5 & 1/4 " floppies were hip and cool as little as 5 years ago. A
better analogy would be 78rpm records. It's extremely hard to get hold
of a record player that will play them. It can be done of course,
but....

The technology to play a '78 is as simple as it comes. You turn it
round and round and stick a needle in the groove. Not the same for
CDs. Ever try getting some equipment to play those 8 track music
cartridges? Or even small reel to reel tapes. Even film projectors are
getting out of vogue.

As long as a negative exists you'll be able to stick a lens under it,
shine light through it and make an image.

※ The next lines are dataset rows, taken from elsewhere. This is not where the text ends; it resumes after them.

Q: What does GGA-PBEsol give for trigonal MgGeN₂ (P3m1) (-0.5% biaxial strain in the (0001) plane)?
A: The cell length a is 3.193 Å, the c-axis length is 5.382 Å, the density is 4.366 g cm⁻³, the mean nearest-neighbour (NN) spacing is 1.871 Å, the first-shell N bond distance (max.) is 2.147 Å and the strain perpendicular to the (0001) plane is 0.240 %.
Measurements on unstrained MgGeN2 (Pna21) find a density of 4.41 g/cm³ (X-ray density, X-ray powder diffraction).

Task: estimate the PET-OMAD-S+D3(BJ) (machine-learned potential) result for trigonal MoSeTe (P-3m1) (-3.6% biaxial strain in the (0001) plane).
Answer: E_strained − E_unstrained 33.48 meV per atom and average in-plane stress (tensile positive) -7.655 GPa

Task: estimate the HSE06@PBE result for antimonselite (Sb₂Se₃) (+3% biaxial strain in the (100) plane, other dimensions held).
Answer: calculated direct band gap 1.481 eV
In the lab, unstrained Sb2Se3 (orthorhombic, Pnma) shows a smallest direct gap of 1.17 eV (298 K).

Task: estimate the MEAM (force field) result for orthorhombic MnFe₂Ni₉ (Cmmm).
Answer: atomic volume 11.3 A^3/atom

Q: What does MACE-MPA-0 (machine-learned potential) give for rhombohedral InAlO₃ (R32) (-0.75% biaxial strain in the (11-20) plane)?
A: The E_strained − E_unstrained is 1.169 meV per atom and the average in-plane stress (tensile positive) is -2.351 GPa.

Q: What does HSE06@PBE give for orthorhombic W₂MoO₉ (Cmmm) (+1.2% biaxial strain in the (001) plane)?
A: The calculated bandgap is 1.82 eV.

Task: estimate the GGA-PBEsol result for orthorhombic TiVO₄ (Pnc2) (-3% uniaxial strain along [001]).
Answer: total magnetic moment per atom 0.17 μ_B/atom

Q: What does optB88-vdW give for Ge2BiSb3Te8 (C222)?
A: The calculated bandgap is 0.00 eV.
First-principles data

Q: What does PBEsol give for the (01-18) surface of Sc3WRe5 (R-3m)?
A: The specific surface energy is 2.94 J/m².

Q: What does the study of adsorption in HSE06 (starting from r2SCAN's structures) give for the (01-12) facet of Sc5Ti3N8 (R-3m, #166) (remark: on one of two sides that nearly tie)?
A: The ΔE_O* (HSE06) is 0.19 eV.

Task: estimate the r2SCAN result for RhSn4 (P3121, #152).
Answer: density 8.23 g/cm^3, E_hull (compound itself excluded from the hull) 25 meV per atom, E_coh 3.92 eV/atom and total density of states (TDOS) at E_F 0.35 per eV per atom

Task: estimate the r2SCAN result for Sc5InN5 (P4/mmm, #123).
Answer: formation enthalpy -1.86 eV/atom

Task: estimate the RPBE result for the (111) surface of TcIr3 (Pm-3m).
Answer: energy of hydrogen adsorption with the revised Perdew–Burke–Ernzerhof (RPBE) functional -0.31 eV, RPBE E_ad(OH) 0.10 eV and E_ads(H) − E_ads(OH) (RPBE) -0.41 eV

Q: What does DD-RSH-CAM with spin-orbit coupling give for CsNbOF4 (C2, #5)?
A: The calculated lowest direct band-to-band transition energy minus band gap in DD-RSH-CAM is 0.04 eV.

Task: estimate the HSE06 result for AcAgO2 (R-3m, #166).
Answer: electron complexity factor (HSE06) 1, HSE06 conduction-band effective mass in the light-mass direction 0.55 m₀, effective mass m* of electrons along the axis of largest mass from the HSE06 hybrid functional 0.69 m₀, assured HSE06 conduction-band complexity factor 1, assured HSE06 electron DOS effective mass 0.62 m₀ and min[E_CB2(k) − E_CB1(k)] for k near the CBM (HSE06, up to 5 eV) 3.55 eV

Task: estimate the r2SCAN+rVV10 result for the (112) surface of Ba4GeTe2 (I-42d) (remark: may be polar).
Answer: specific surface energy 0.63 J/m²

Task: estimate the r2SCAN result for ordered In0.125Al0.875N (Cm, #8).
Answer: compression modulus 199 GPa

Q: What does r2SCAN+U, scaled to measurement give for forsterite (Mg2SiO4) (Pnma)?
A: The Mn²⁺ emission energy (r2SCAN+U) is 1.92 eV.

Task: estimate the r2SCAN+rVV10 result for HgSnAs2 (P-4m2, #115) (face: (0 0 1)).
Answer: relative area of the {001} form in the equilibrium morphology 42 %

Q: What does r2SCAN+rVV10 give for Ba2TaAs3 (C2/c, #15)?
A: The formation enthalpy is -1.09 eV/atom.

PBEsol gives Sn6Ge5Si (P3m1) (-2.4% biaxial strain in the (0001) plane, other dimensions held) an electronic DOS in a window of about ±0.4 eV centered on the Fermi energy of 0.208 states/eV per atom and a mean in-plane stress (negative in compression) of -3.124 GPa.
r2SCAN+SOC gives Sc8AsP3Se4 (R-3m) an electronic DOS in a window of about ±0.4 eV centered on the Fermi energy of 0.391 states/eV per atom.
optB86b-vdW gives C20H20F6O4PS12 (P-1) an electronic DOS in a window of about ±0.4 eV centered on the Fermi energy of 0.068 states/eV per atom.
PBEsol+SOC predicts that Am (americium) (I4/mmm) has an electronic DOS in a window of about ±0.4 eV centered on the Fermi energy of 2.382 states/eV per atom, a maximum local spin moment of 5.663 μB and a maximum absolute local orbital moment of 0.627 μB.
PBEsol predicts that Hf2TiVO8 (Immm) (remark: doubtful) has an electronic DOS in a window of about ±0.4 eV centered on the Fermi energy of 0.285 states/eV per atom.
PBEsol predicts that Pb2HfNbO6 (P4/mmm) (P4/mmm-ordered, unlike-pair fraction 33%) has an electronic DOS in a window of about ±0.4 eV centered on the Fermi energy of 0.339 states/eV per atom and an energy per atom referenced to the Fm-3m atomic arrangement of -3.709 meV atom⁻¹.
mBEEF gives Ag5BiO5 (C2/m) an electronic DOS in a window of about ±0.4 eV centered on the Fermi energy of 0.327 states/eV per atom.
HSE12s gives Ba4AgAu2Bi (R-3m) an electronic DOS in a window of about ±0.4 eV centered on the Fermi energy of 0.514 states/eV per atom.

DFT results

According to DFT (r2SCAN), witherite (BaCO3) (Pnma) has a mean phonon frequency ⟨ω⟩ for Ba atoms of 102 cm⁻¹, a mean phonon frequency ⟨ω⟩ for C atoms of 996 cm⁻¹ and a mean phonon frequency ⟨ω⟩ for O atoms of 475 cm⁻¹.

At the DFT (r2SCAN) level, Ba$_2$Si$_3$O$_8$ (P2$_1$/c, monoclinic) shows a mean phonon frequency ⟨ω⟩ for Ba atoms of 96 cm⁻¹, a mean phonon frequency ⟨ω⟩ for Si atoms of 594 cm⁻¹ and a mean phonon frequency ⟨ω⟩ for O atoms of 488 cm⁻¹.

At the r²SCAN+rVV10 level, beta-GeS$_2$ (P2$_1$/c, monoclinic) shows a mean phonon frequency ⟨ω⟩ for Ge atoms of 210 cm⁻¹ and a mean phonon frequency ⟨ω⟩ for S atoms of 250 cm⁻¹.

According to DFT (r2SCAN), Sr6TaO8 (Fm-3m) has a first moment of the normalized phonon density of states of 244 cm⁻¹, a Debye temperature from the mean phonon frequency of 468 K, a largest phonon band gap of 166 cm⁻¹, a zero-point energy of 45.4 meV/atom and a specific heat at constant volume at 298 K of 0.390 J/(g K).

According to DFT (r2SCAN), Mn5Si3-type Zr5Si3 (P63/mcm) has a mean phonon frequency ⟨ω⟩ for Zr atoms of 170 cm⁻¹ and a mean phonon frequency ⟨ω⟩ for Si atoms of 289 cm⁻¹.

According to r²SCAN+U+rVV10, CdI2-type VCl$_2$ has a mean phonon frequency ⟨ω⟩ for V atoms of 206 cm⁻¹ and a mean phonon frequency ⟨ω⟩ for Cl atoms of 204 cm⁻¹.

According to DFT (r2SCAN), SrNiOS (P4/nmm, tetragonal) has a mean phonon frequency ⟨ω⟩ for Sr atoms of 120 cm⁻¹, a mean phonon frequency ⟨ω⟩ for Ni atoms of 185 cm⁻¹, a mean phonon frequency ⟨ω⟩ for O atoms of 307 cm⁻¹ and a mean phonon frequency ⟨ω⟩ for S atoms of 246 cm⁻¹.

According to DFT (r2SCAN), ScHf4N5 (I4/m) has a mean phonon frequency ⟨ω⟩ for Sc atoms of 270 cm⁻¹, a mean phonon frequency ⟨ω⟩ for Hf atoms of 141 cm⁻¹ and a mean phonon frequency ⟨ω⟩ for N atoms of 499 cm⁻¹.

According to r²SCAN+U, VO$_2$ (Pnma, orthorhombic) has a mean phonon frequency ⟨ω⟩ for V atoms of 365 cm⁻¹ and a mean phonon frequency ⟨ω⟩ for O atoms of 436 cm⁻¹.

According to DFT (r2SCAN), Zr$_3$CN$_2$ (Immm, orthorhombic) has a mean phonon frequency ⟨ω⟩ for Zr atoms of 199 cm⁻¹, a mean phonon frequency ⟨ω⟩ for C atoms of 559 cm⁻¹ and a mean phonon frequency ⟨ω⟩ for N atoms of 458 cm⁻¹.

According to r²SCAN+rVV10, ordered Sr$_{0.8}$Ca$_{0.2}$Te (I4/mmm, tetragonal) has a mean phonon frequency ⟨ω⟩ for Sr atoms of 110 cm⁻¹, a mean phonon frequency ⟨ω⟩ for Ca atoms of 137 cm⁻¹ and a mean phonon frequency ⟨ω⟩ for Te atoms of 90 cm⁻¹.

At the DFT (r2SCAN) level, LaTeF (P63/mmc) shows a mean phonon frequency ⟨ω⟩ for La atoms of 110 cm⁻¹, a mean phonon frequency ⟨ω⟩ for Te atoms of 97 cm⁻¹ and a mean phonon frequency ⟨ω⟩ for F atoms of 238 cm⁻¹.

At the r²SCAN+rVV10 level, minyulite (KAl$_2$(PO$_4$)$_2$(OH)·4H$_2$O) shows a mean phonon frequency ⟨ω⟩ for K atoms of 128 cm⁻¹, a mean phonon frequency ⟨ω⟩ for Al atoms of 428 cm⁻¹, a mean phonon frequency ⟨ω⟩ for H atoms of 1701 cm⁻¹, a mean phonon frequency ⟨ω⟩ for P atoms of 657 cm⁻¹ and a mean phonon frequency ⟨ω⟩ for O atoms of 502 cm⁻¹.

At the r²SCAN+rVV10 level, C$_{10}$H$_{12}$CdN$_4$O$_4$ (P-1, triclinic) shows a mean phonon frequency ⟨ω⟩ for Cd atoms of 119 cm⁻¹, a mean phonon frequency ⟨ω⟩ for C atoms of 865 cm⁻¹, a mean phonon frequency ⟨ω⟩ for O atoms of 479 cm⁻¹, a mean phonon frequency ⟨ω⟩ for N atoms of 761 cm⁻¹ and a mean phonon frequency ⟨ω⟩ for H atoms of 1635 cm⁻¹.

According to DFT (r2SCAN), ZrPdSi (Pnma, orthorhombic) has a first moment of the normalized phonon density of states of 212 cm⁻¹, a Debye temperature from the mean phonon frequency of 407 K, a largest phonon band gap of 103 cm⁻¹, a zero-point energy of 39.5 meV/atom and a specific heat at constant volume at 298 K of 0.300 J/(g K).

According to r²SCAN+rVV10, Lu2CCl2 (R-3m) has a mean phonon frequency ⟨ω⟩ for Lu atoms of 125 cm⁻¹, a mean phonon frequency ⟨ω⟩ for C atoms of 471 cm⁻¹ and a mean phonon frequency ⟨ω⟩ for Cl atoms of 196 cm⁻¹.

According to DFT (r2SCAN), BiRhO3 (Pnma) has a mean phonon frequency ⟨ω⟩ for Bi atoms of 99 cm⁻¹, a mean phonon frequency ⟨ω⟩ for Rh atoms of 232 cm⁻¹ and a mean phonon frequency ⟨ω⟩ for O atoms of 391 cm⁻¹.

At the DFT (r2SCAN) level, CaBiGaB2O7 (Cmm2) shows a mean phonon frequency ⟨ω⟩ for Ca atoms of 221 cm⁻¹, a mean phonon frequency ⟨ω⟩ for Bi atoms of 99 cm⁻¹, a mean phonon frequency ⟨ω⟩ for Ga atoms of 260 cm⁻¹, a mean phonon frequency ⟨ω⟩ for B atoms of 785 cm⁻¹ and a mean phonon frequency ⟨ω⟩ for O atoms of 493 cm⁻¹.

At the r²SCAN+rVV10 level, CdSb2 (I4122) shows a first moment of the normalized phonon density of states of 103 cm⁻¹, a Debye temperature from the mean phonon frequency of 198 K, a largest phonon band gap of 0 cm⁻¹, a zero-point energy of 19.2 meV/atom and a specific heat at constant volume at 298 K of 0.205 J/(g K).

At the DFT (r2SCAN) level, 4M-YSeF shows a mean phonon frequency ⟨ω⟩ for Y atoms of 156 cm⁻¹, a mean phonon frequency ⟨ω⟩ for Se atoms of 138 cm⁻¹ and a mean phonon frequency ⟨ω⟩ for F atoms of 278 cm⁻¹.

According to DFT (r2SCAN), ordered In$_{0.75}$Al$_{1.25}$O$_3$ (Ia-3d, cubic) has a mean phonon frequency ⟨ω⟩ for In atoms of 153 cm⁻¹, a mean phonon frequency ⟨ω⟩ for Al atoms of 460 cm⁻¹ and a mean phonon frequency ⟨ω⟩ for O atoms of 480 cm⁻¹.

According to DFT (r2SCAN), ZrNbP (Pnma, orthorhombic) has a mean phonon frequency ⟨ω⟩ for Zr atoms of 173 cm⁻¹, a mean phonon frequency ⟨ω⟩ for Nb atoms of 208 cm⁻¹ and a mean phonon frequency ⟨ω⟩ for P atoms of 312 cm⁻¹.

According to DFT (r2SCAN), wurtzite BeSe (P6$_3$mc, hexagonal) has a mean phonon frequency ⟨ω⟩ for Be atoms of 478 cm⁻¹ and a mean phonon frequency ⟨ω⟩ for Se atoms of 171 cm⁻¹.

At the r²SCAN+rVV10 level, NiMnFeS$_3$ (P2$_1$/m, monoclinic) shows a first moment of the normalized phonon density of states of 210 cm⁻¹, a Debye temperature from the mean phonon frequency of 404 K, a largest phonon band gap of 14 cm⁻¹, a zero-point energy of 39.1 meV/atom and a specific heat at constant volume at 298 K of 0.511 J/(g K).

Computed values

Task: estimate the DFT (PBE) result for SnGe (F-43m) (remark: doubtful).
Answer: density of states within about 0.2 eV of the Fermi energy 0.040 states/eV per atom

Task: estimate the TPSS result for rhombohedral PdAu (#166) (remark: doubtful).
Answer: density of states within about 0.2 eV of the Fermi energy 0.622 states/eV per atom

Q: What does DFT (PBEsol) give for cubic Nb3Au (#223)?
A: The density of states within about 0.2 eV of the Fermi energy is 1.403 states/eV per atom.

Task: estimate the DFT (PBEsol) result for Mg2MoB6 (P6/mmm) (remark: doubtful).
Answer: density of states within about 0.2 eV of the Fermi energy 0.256 states/eV per atom

Q: What does DFT (PBEsol) give for PtOS (P4/nmm) (on the lattice of ZrOS)?
A: The density of states within about 0.2 eV of the Fermi energy is 0.625 states/eV per atom.

Task: estimate the DFT (PBEsol) result for hexagonal TaInSe2 (#187) (applied [0001]–[1-100] shear of +3%).
Answer: density of states within about 0.2 eV of the Fermi energy 0.367 states/eV per atom, mean Fermi velocity ⟨vF⟩ 4.885 10⁵ m/s, energy difference ΔE with respect to the unstrained lattice 0.511 meV per atom and tangential stress 0.220 GPa

Task: estimate the rSCAN result for tetragonal SrCu2Ge2 (#139).
Answer: density of states within about 0.2 eV of the Fermi energy 0.300 states/eV per atom

Q: What does DFT (PBEsol) give for Ag3Cu3Sn2 (Pmm2) (at 2.5 GPa)?
A: The density of states within about 0.2 eV of the Fermi energy is 0.267 states/eV per atom.

Task: estimate the DFT (r2SCAN) result for tetragonal lithium antimonide (#123).
Answer: density of states within about 0.2 eV of the Fermi energy 0.455 states/eV per atom and mean Fermi velocity ⟨vF⟩ 5.428 10⁵ m/s

Task: estimate the PW91 result for Bi (Im-3m).
Answer: density of states within about 0.2 eV of the Fermi energy 0.644 states/eV per atom and mean Fermi velocity ⟨vF⟩ 13.68 10⁵ m/s

Task: estimate the BLYP result for NiAs-type chromium monotelluride (#194) ((0001) biaxial strain, ε∥ = -3%, ε⊥ = 0).
Answer: density of states within about 0.2 eV of the Fermi energy 0.538 states/eV per atom, mean Fermi velocity ⟨vF⟩ 3.471 10⁵ m/s, spin polarization near EF 48.96 % and largest atomic spin magnetic moment 3.748 μB
When unstrained CrTe (NiAs type, P63/mmc) is measured, the ordered moment is 2.45 μB (for Cr).

Q: What does DFT (PBE) give for Ti3NbN4 (Cmmm)?
A: The density of states within about 0.2 eV of the Fermi energy is 0.421 states/eV per atom.

Q: What does DFT (PBE) give for a sheet of ZrSeTe?
A: The density of states within about 0.2 eV of the Fermi energy is 0.218 states/eV per atom.

Task: estimate the BLYP result for Co3Ni3Cd2N2 (Pmmm).
Answer: density of states within about 0.2 eV of the Fermi energy 0.835 states/eV per atom, spin polarization near EF -38.16 % and largest atomic spin magnetic moment 0.957 μB

Task: estimate the DFT (PBE) result for orthorhombic TiNbSi2 (#65) ((001) biaxial strain, ε∥ = +2.4%, ε⊥ = 0).
Answer: density of states within about 0.2 eV of the Fermi energy 0.538 states/eV per atom, energy difference ΔE with respect to the unstrained lattice 16.02 meV per atom and mean in-plane normal stress in the tension-positive convention 6.566 GPa

Task: estimate the DFT (r2SCAN) result for tetragonal Zr2Al (#140) ((001)-plane biaxial strain: +1%).
Answer: density of states within about 0.2 eV of the Fermi energy 1.042 states/eV per atom, energy difference ΔE with respect to the unstrained lattice 2.107 meV per atom and mean in-plane normal stress in the tension-positive convention 1.220 GPa

Q: What does LAK give for orthorhombic vanadium-gallium (#65)?
A: The density of states within about 0.2 eV of the Fermi energy is 0.869 states/eV per atom and the mean Fermi velocity ⟨vF⟩ is 3.222 10⁵ m/s.

Q: What does DFT (PBEsol) give for cubic LiCd (#221)?
A: The density of states within about 0.2 eV of the Fermi energy is 0.312 states/eV per atom and the mean Fermi velocity ⟨vF⟩ is 11.15 10⁵ m/s.

Task: estimate the DFT (PBE) result for monoclinic molybdenum sesquisulfide (#11) ((100)-plane biaxial strain: -1.2%).
Answer: density of states within about 0.2 eV of the Fermi energy 0.434 states/eV per atom, energy difference ΔE with respect to the unstrained lattice 3.555 meV per atom and mean in-plane normal stress in the tension-positive convention -2.725 GPa

Q: What does DFT (r2SCAN) give for orthorhombic MnFePtNi5 (#71) (-1% [001] uniaxial strain)?
A: The density of states within about 0.2 eV of the Fermi energy is 0.459 states/eV per atom, the spin polarization near EF is -35.37 % and the largest atomic spin magnetic moment is 3.572 μB.

Task: estimate the rev-vdW-DF2 result for Ti (Fm-3m).
Answer: density of states within about 0.2 eV of the Fermi energy 1.684 states/eV per atom, mean Fermi velocity ⟨vF⟩ 3.518 10⁵ m/s, intraband plasma frequency ωp (isotropic average) 5.994 eV and orientation-averaged ρλ product 5.261 10⁻¹⁶ Ω m²
When Ti (P63/mmc) is measured, the plasma energy is 2.52 eV (Drude fit by eye to infrared optical constants).

Q: What does DFT (r2SCAN) give for cubic CaLaNi2S6 (#225)?
A: The density of states within about 0.2 eV of the Fermi energy is 0.576 states/eV per atom.

Task: estimate the DFT (r2SCAN) result for CoPd (P-6m2).
Answer: density of states within about 0.2 eV of the Fermi energy 0.933 states/eV per atom, mean Fermi velocity ⟨vF⟩ 3.660 10⁵ m/s, spin polarization near EF -73.47 % and largest atomic spin magnetic moment 2.112 μB
Experiment gives CoPd (alloy, Fm-3m) an ordered moment of 2 μB (for Co, neutron diffuse scattering).

Q: What does r2SCAN+rVV10 give for monoclinic RuNiGeSi (#11)?
A: The density of states within about 0.2 eV of the Fermi energy is 0.306 states/eV per atom.

Q: What does DFT (PBEsol) give for tetragonal Pb2NbSnO6 (#123)?
A: The density of states within about 0.2 eV of the Fermi energy is 0.301 states/eV per atom.

Q: What does SCAN give for tetragonal PrFe2GaSb (#107) (remark: doubtful)?
A: The density of states within about 0.2 eV of the Fermi energy is 0.899 states/eV per atom.

Task: estimate the DFT (PBEsol) result for NiSi2 (Fm-3m).
Answer: density of states within about 0.2 eV of the Fermi energy 0.294 states/eV per atom and mean Fermi velocity ⟨vF⟩ 6.709 10⁵ m/s

Q: What does DFT (r2SCAN) give for rhombohedral NbCrCSi (#160) (at 6 GPa)?
A: The density of states within about 0.2 eV of the Fermi energy is 0.413 states/eV per atom, the mean Fermi velocity ⟨vF⟩ is 4.360 10⁵ m/s, the spin polarization near EF is -7.68 % and the largest atomic spin magnetic moment is 2.313 μB.

Task: estimate the LDA+SOC result for hexagonal TaMoS4 (#187) (at the lattice parameters of TaMoSe4).
Answer: density of states within about 0.2 eV of the Fermi energy 0.406 states/eV per atom

Q: What does DFT (PBE) give for orthorhombic Ta2AsP (#44)?
A: The density of states within about 0.2 eV of the Fermi energy is 0.133 states/eV per atom.

Task: estimate the DFT (PBEsol) result for rhombohedral Co3Pd2Ni2 (#160).
Answer: density of states within about 0.2 eV of the Fermi energy 1.349 states/eV per atom, spin polarization near EF -72.71 % and largest atomic spin magnetic moment 1.812 μB

Task: estimate the DFT (PBEsol) result for orthorhombic ZrAl2Sn (#25).
Answer: density of states within about 0.2 eV of the Fermi energy 0.403 states/eV per atom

Calculated properties

Al2GaPAs2 in P1
functional: PET-MAD-S 1.6 (machine-learned potential)
incompressibility: 70 GPa

BaSrSi4 in I-4m2, neutral Sr vacancy, 30-atom cell
functional: vdW-DF2
DOS near E_F (about ±0.4 eV): 0.373 states/eV per atom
First-principles data

[Ru(C3H3O4)(H2O)4]²⁺ dissolved in water, octahedral, doublet, ligand bound by 2 carboxyl O, protonated at carboxyl O; ligand, in any protonation state: malonate / B3LYP-D4/C-PCM with 12 explicit outer waters / mean bond length from Ru to the ligand's carboxyl O 2.022 Å / mean bond length from Ru to water 2.056 Å / number of hydrogen bonds donated to the outer waters 9 / number of hydrogen bonds accepted from the outer waters 0.00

> As for CD's, barring some sort of catastrophe, I fully expect them to be
>readable 200 years from now.  

Hmm. Think about some popular technology from 200 years ago. Think
about getting parts for a model T Ford. You can have them custom made
because they are really low-tech, but I wouldn't say the same for
something like a CD. Even if they can read the bits, will they have
the software to decipher it? Ever try to deciper a Wordperfect 1.0
file?

>Billions of CDs have been made.  It's likely
>that people will still be interested in things recorded on them in 200
>years and will be willing to pay to read them.  Therefore, barring some
>catastrophe, a means of reading them will still exist.

But will someone in 200 years who finds a box full of them in the
attic be bothered paying equiv. $20,000 to read a box full of them?
Will they be throwing sticks and stones?

>In any case, Michael only needs to be able to read his CD's until the next
>form of archival storage comes along -- by then he'll probably be able to
>transfer hundreds of them to a single device.

If you are expecting new storage forms to keep coming along then it
doesn't bode well for any one of them.